BRIEF:
In the entries below, the lines from the one with "0.2 μB/atom |" through the one with "MgHfZrZn; No. 99;" are to be copied exactly; both ends count.

=====

{"formula": "TiVGe4", "sg": "F222", "xc": "PET-OMat-S (machine-learned potential)", "B0 [GPa]": 122}
{"formula": "Mn2CoNi", "sg": "Pmmm, No. 47", "xc": "PET-OMat-S (machine-learned potential)", "remark": "not the ground state", "B0 [GPa]": 175}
Computed values

When ZnBe2S3 (space group P31) is calculated with r2SCAN meta-GGA, the K0 is 90 GPa.
When La3NdSi4O5N6 (space group P213, no. 198) is calculated with GGA-PBEsol, the K0 is 126 GPa.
According to r2SCAN, Ra3MgTaNbO9 (P3m1) has an effective mass of holes in the a–b plane of 2.5 m_e and a m_h* along c of 2.8 m_e.
At the r2SCAN+rVV10 level, C14H14BrN (P-1, #2) shows a hole effective mass along [1−10] of 1.4 m_e and a hole mass m_h at 6 degrees from [110] of 30 m_e.
According to r2SCAN+rVV10, C11H13BrO2Se (Cc, #9) has a hole effective mass at 14° from the a* axis of 3.3 m_e, a m_h* (∥ b) of 11 m_e and a hole effective mass m_h* at 14° from [001] of 14 m_e.
According to r2SCAN, NaBaVO4 (Cmcm) has a hole mass along the a-axis of 1.7 m_e, a m_h* (∥ b) of 2.9 m_e and a m_h* along c of 4.0 m_e.
At the r2SCAN+rVV10 level, KLiSr2Cl6 (R3, #146) shows an effective mass of holes in the a–b plane of 18 m_e and a m_h* along c of 9.3 m_e.
At the r2SCAN+rVV10 level, Sb2S3 (C2/m, #12) shows a m* of holes at 18° from the normal to (001) of 1.1 m_e, a m_h* (∥ b) of 1.5 m_e and a hole band mass in a direction inclined at 18° to [100] of 5.4 m_e.
At the r2SCAN+rVV10 level, RbInNpCl6 (P42nm) shows an effective mass of holes in the a–b plane of 5.7 m_e and a m_h* along c of 1.8 m_e.
According to r2SCAN+rVV10, RbSb3Se5 (P21/c, #14) has a hole band mass in a direction inclined at 11° to [100] of 0.68 m_e, a m_h* (∥ b) of 1.6 m_e and a m* of holes at 11° from the normal to (001) of 2.4 m_e.
According to r2SCAN+U, Ba4CaMn2MoO12 (R3m, #160) has an effective mass of holes in the a–b plane of 4.4 m_e.
According to r2SCAN, PbMnPuO6 (P-31c) has an effective mass of holes in the a–b plane of 12 m_e and a m_h* along c of 11 m_e.
According to r2SCAN+rVV10, Rb2AuBr7 (I4/mmm, #139) has an effective mass of holes in the a–b plane of 1.6 m_e and a m_h* along c of 0.22 m_e.
At the r2SCAN level, CsSb(AsO4)2 (P-3, #147) shows an effective mass of holes in the a–b plane of 9.3 m_e and a m_h* along c of 2.5 m_e.
According to r2SCAN+U, norrishite (KLiMn2Si4O12) has a hole mass along the a-axis of 36 m_e.
At the r2SCAN+rVV10 level, (H5O2)(BF4) (P21/c) shows a m_h* along c of 11 m_e and a m_h* (∥ b) of 12 m_e.
At the r2SCAN level, CuV2O6 (P-1, #2) shows a m_h* (9° from b) of 2.4 m_e, a m* of holes at 21° from the normal to (001) of 9.5 m_e and a hole effective mass at 22° from the a* axis of 17 m_e.
At the r2SCAN+U level, Ni3Mn2Nb(PO4)6 (P1, #1) shows a hole mass m_h at 7 degrees from [01−1] of 2.7 m_e, a hole band mass in a direction inclined at 8° to [100] of 3.6 m_e and a m* of holes at 27° from the normal to (001) of 6.0 m_e.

{"compound": "La3PSe6", "space_group": "Cmc21", "method": "r²SCAN+rVV10", "remark": "without LO-TO splitting", "highest zone-center phonon frequency [cm⁻¹]": 340}
{"compound": "RbAu3Se2", "space_group": "P-3m1, no. 164", "method": "r²SCAN and r²SCAN+rVV10", "electronic permittivity": 6.59, "ionic permittivity": 2.67, "refractive index": 2.57, "birefringence": 0.368, "reflectance below the gap": 0.193, "electronic polarisability [Å³ per formula unit]": 25.9}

Calculated properties

Calculations on GaCoFeGe (P4/mmm) (superlattice, 2/2 stacking) with r2SCAN meta-GGA yield a net magnetic moment μ of 0.57 μ_B/atom.
With DFT (PBEsol), we obtain for Heusler SnCo2Mn a net magnetic moment μ of 1.25 μ_B/atom. In experiments on SnCo2Mn (Fm-3m), the saturation moment per atom is 1.27 μB.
triclinic C10H12Br2CuN4O2 (P-1, #2) by PET-OMat-S+D3(BJ) (machine-learned potential) → mean atomic volume 11 Å³ per atom; vs experiment: volume = 10.84 Å³/atom (123 K, diffraction)
triclinic C18H12Br4 (P-1, #2), at 6 GPa by rVV10 → mean atomic volume 10 Å³ per atom
cubic Ta3NbFe4Co4Ga4 (P-43m, #215), at 2 GPa by PET-OMat-S (machine-learned potential) → mean atomic volume 13 Å³ per atom
SrHOCl (P63mc) by DFT-HSE06 → mean atomic volume 19 Å³ per atom
monoclinic Ru3Ni2Al5 (P2/m, #10), +0.75% biaxial strain in the (001) plane by MACE-MPA-0 (machine-learned potential) → mean atomic volume 13 Å³ per atom
trigonal WMo2Se2Te4 (P3m1, #156) by DFT (LDA) → mean atomic volume 23 Å³ per atom
corundum-type Mg4Ta2O9 (P-3c1), P-3c1 order with 50% unlike pairs by DFT-PBEsol → mean atomic volume 11 Å³ per atom; vs experiment: Mg4Ta2O9 (P-3c1): volume = 10.82 Å³/atom (diffraction)
monoclinic Ag2AlInO4 (P2/m, #10) by optB86b-vdW → mean atomic volume 13 Å³ per atom
orthorhombic WCrMn (Imma, #74) by PET-OMat-S (machine-learned potential) → mean atomic volume 13 Å³ per atom
triclinic C18H12P4 (P-1, #2) by HSE06+D3 → mean atomic volume 13 Å³ per atom
C2CdN2Se2 (P21/c) by rVV10 → mean atomic volume 21 Å³ per atom
chalcopyrite ZnGeAs2 (I-42d), at 0.5 GPa by DFT-HSE06 → mean atomic volume 23 Å³ per atom; vs experiment: ZnGeAs2 (I-42d) at ambient pressure: volume = 22.40 Å³/atom (diffraction)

| Compound | Symmetry | Case | Theory | Remark | Result |
|---|---|---|---|---|---|
| cubic perovskite strontium titanate | - | La(Sr) defect, 1 in 8 | PBEsol | doubtful | substitution energy -1.1 eV |
| MgCd3Zn2Te6 | P3m1 | neutral Te vacancy (site 6 of 6), 36-atom cell | PBEsol | - | theoretical widest gap near the Fermi level 0.697 eV; theoretical gap between filled and empty levels 0.697 eV |
| ordered PtS0.5Se1.5 | P3m1 | V(S)^{0} defect, 24-atom cell | TPSS | - | density of states within about 0.4 eV of the Fermi level 0.302 states/eV per atom |
| InAlS3 | R-3 | - | SevenNet-0 (machine-learned potential) | - | shear modulus (Hill average) 16.45 GPa; Young's modulus (Hill average) 45.84 GPa; elastic constant C11 120.9 GPa; elastic constant C12 71.22 GPa; elastic constant C13 43.36 GPa; elastic constant C33 98.52 GPa |
| VSeTe | P-3m1 | 2D sheet, 1 layer | LDA | - | net magnetic moment 0.2 μB/atom |
| WMoB2 | I-4m2 | - | MACE-MPA-0 (machine-learned potential) | - | formation energy -0.4 eV/atom |
| rhombohedral GeSe | R3m | sheet, 2 layers | LDA | - | mean electron effective mass 0.32 m_e |
| NaNCO | R3m | Cd(Na) defect, 1 in 8 | r²SCAN | - | lattice constant a 3.611 Å; lattice constant c 15.11 Å; mean distance from the doped site to its 6 nearest neighbours 2.606 Å; change in volume per atom 3.102 % |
Computed values

the reaction Mo(CO)6* → Mo(CO)5* + CO* on Mo(110) precovered with 4.6 O per nm², 1.75 nm² cell | rev-vdW-DF2 | length of the breaking Mo-C bond in the transition state 2.79 Å | magnitude of the imaginary vibrational wavenumber at the saddle point, slab kept rigid 44 1/cm | net QTAIM charge on the adsorbate in the transition state -2.80 e | ZPVE correction to the forward barrier height -0.01 eV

Calculated properties

compound; symmetry; system; method; remark; result
(10-10)-oriented BaPt2CuGa4 surface; No. 166; 3.7-Å-thick slab; rev-vdW-DF2; -; electronic DOS in a window of about ±0.2 eV centered on the Fermi energy 0.575 states/eV per atom
Au2AgZn; No. 166; -; DFT (PBEsol); -; bulk modulus 141 GPa
MnBiS2Cl; Pnma; (010) surface, 3.8 Å film; HSE06 hybrid DFT; not the ground state; calculated band gap Eg 2.8 eV
Pb3SnSe2Te2; Cm; (010) surface, 8.8 Å film; r2SCAN meta-GGA; -; calculated band gap Eg 1.2 eV
In5P4As; R-3m; (11-20) surface, 5.8 Å film; DFT-LDA; -; WF 4.9 eV
Y3Ir2RhZn3; P-62m; Pd substituting for Ir, 25% Pd; HSE06 hybrid DFT; -; electronic DOS in a window of about ±0.4 eV centered on the Fermi energy 0.422 states/eV per atom
MgHfZrZn; No. 99; -; r2SCAN meta-GGA; -; "electronic DOS in a window of about ±0.2 eV centered on the Fermi energy 0.736 states/eV per atom; mean magnitude of the group velocity on the Fermi surface 3.483 10⁵ m/s"
NaCrSe2; No. 164; neutral V_Na, calculated in a cell of 36 atoms; TASK; -; "net spin magnetization integrated over the cell 26 Bohr magnetons; largest single-site spin moment (m_max) 3.490 Bohr magnetons"
BaAl2S2Se2; No. 66; As_Se, dopant: As, 6.25%; r2SCAN meta-GGA; -; "net spin magnetization integrated over the cell 1 Bohr magnetons; largest single-site spin moment (m_max) 0.415 Bohr magnetons"
IrSn; No. 164; -; GAM; -; electronic DOS in a window of about ±0.4 eV centered on the Fermi energy 0.420 states/eV per atom
Pd2Ge; No. 139; -; DFT (PBEsol); -; electronic DOS in a window of about ±0.4 eV centered on the Fermi energy 0.353 states/eV per atom
Ti5MnIr6; No. 10; Ta_Ti (next to 8 Ir and 4 Ti), site fraction 1/10; MS-B86bl; not the ground state; "electronic DOS in a window of about ±0.4 eV centered on the Fermi energy 0.653 states/eV per atom; near-EF spin polarization -8.10 %; net spin magnetization integrated over the cell 8.411 Bohr magnetons; largest single-site spin moment (m_max) 3.794 Bohr magnetons"
(110)-oriented SnSeTe surface; No. 12; 11.4-Å-thick slab; TM; doubtful: it includes the strain energy of another functional's geometry; surface energy per unit area 0.4 J/m²
NaSe; No. 194; Sb_Se, site fraction 1/16; mBEEF; doubtful: it includes the strain energy of another functional's geometry; substitution energy E_sub 1.9 eV
(001)-oriented CaRhP surface; No. 198; 12.3-Å-thick slab; vdW-DF3-opt1; -; calculated band gap Eg 0.0 eV
(010)-oriented Hg3Zn2SeTe4 surface; No. 44; 6.6-Å-thick slab; HSE06 hybrid DFT; -; calculated smallest valence-to-conduction band gap at the same k-point 1.541 eV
First-principles data

At the PBEsol+DMFT level, the (0001) surface of nickel monoselenide (P6$_3$/m) (5.6 Å slab) shows a largest lasting moment of a d shell in the paramagnet of 0.193 μB, a largest instantaneous moment of a d shell of 1.085 μB and a mass enhancement of the quasiparticles of 1.425.
At the SevenNet-l3i5 (machine-learned potential) level, neutral interstitial Cu in K$_2$CuP (Cmcm) (32-atom supercell, elemental reference states) shows a formation energy of 1.54 eV.
According to PBEsol, V4Co2Ni3 (Fmm2) has a formation energy of -0.14 eV per atom.
According to rVV10, Mn$_2$Fe$_3$Ge$_3$ (R$\bar{3}$m) (remark: doubtful) has a volume of 12.0 Å³ per atom.
According to WC, the (0001) surface of Ti3W4 (R-3m) (12.7 Å film) has a work function of 4.16 eV.
According to MACE-MPA-0 (machine-learned potential), SrBiAs (Cmcm) has a bulk modulus of 34 GPa.
According to SevenNet-0 (machine-learned potential), Zn on the Cu site in Hf$_3$Cu (P4/mmm) (substitution level 1/8) has a substitution energy of 0.10 eV.
According to PBEsol, I on the Te site in Mg$_2$Cd$_2$S$_3$Te (R3m) (substitution level 1/4) (remark: doubtful) has a substitution energy of 0.28 eV.
According to PBEsol, a neutral Ga-on-Sb antisite defect (site 2 of 6) in InGa$_7$Sb$_8$ (Pmm2) (32-atom supercell, elemental reference states) has a formation energy of 0.95 eV.
According to PET-MAD-S 1.6 (machine-learned potential), the (110) surface of W$_3$GeSi$_5$ (I4mm) (4.6 Å slab) has a surface energy of 2.17 J/m².
According to r2SCAN, Cd$_3$ZnS$_3$Te (R3m) has an electron effective mass of 0.15 electron masses.
At the PBEsol level, Y6Co3Pd2AuC3 (C2/m) shows a formation energy of -0.59 eV per atom.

=====

ANSWER SPACE:
| VSeTe | P-3m1 | 2D sheet, 1 layer | LDA | - | net magnetic moment 0.2 μB/atom |
| WMoB2 | I-4m2 | - | MACE-MPA-0 (machine-learned potential) | - | formation energy -0.4 eV/atom |
| rhombohedral GeSe | R3m | sheet, 2 layers | LDA | - | mean electron effective mass 0.32 m_e |
| NaNCO | R3m | Cd(Na) defect, 1 in 8 | r²SCAN | - | lattice constant a 3.611 Å; lattice constant c 15.11 Å; mean distance from the doped site to its 6 nearest neighbours 2.606 Å; change in volume per atom 3.102 % |
Computed values

the reaction Mo(CO)6* → Mo(CO)5* + CO* on Mo(110) precovered with 4.6 O per nm², 1.75 nm² cell | rev-vdW-DF2 | length of the breaking Mo-C bond in the transition state 2.79 Å | magnitude of the imaginary vibrational wavenumber at the saddle point, slab kept rigid 44 1/cm | net QTAIM charge on the adsorbate in the transition state -2.80 e | ZPVE correction to the forward barrier height -0.01 eV

Calculated properties

compound; symmetry; system; method; remark; result
(10-10)-oriented BaPt2CuGa4 surface; No. 166; 3.7-Å-thick slab; rev-vdW-DF2; -; electronic DOS in a window of about ±0.2 eV centered on the Fermi energy 0.575 states/eV per atom
Au2AgZn; No. 166; -; DFT (PBEsol); -; bulk modulus 141 GPa
MnBiS2Cl; Pnma; (010) surface, 3.8 Å film; HSE06 hybrid DFT; not the ground state; calculated band gap Eg 2.8 eV
Pb3SnSe2Te2; Cm; (010) surface, 8.8 Å film; r2SCAN meta-GGA; -; calculated band gap Eg 1.2 eV
In5P4As; R-3m; (11-20) surface, 5.8 Å film; DFT-LDA; -; WF 4.9 eV
Y3Ir2RhZn3; P-62m; Pd substituting for Ir, 25% Pd; HSE06 hybrid DFT; -; electronic DOS in a window of about ±0.4 eV centered on the Fermi energy 0.422 states/eV per atom
MgHfZrZn; No. 99; -; r2SCAN meta-GGA; -; "electronic DOS in a window of about ±0.2 eV centered on the Fermi energy 0.736 states/eV per atom; mean magnitude of the group velocity on the Fermi surface 3.483 10⁵ m/s"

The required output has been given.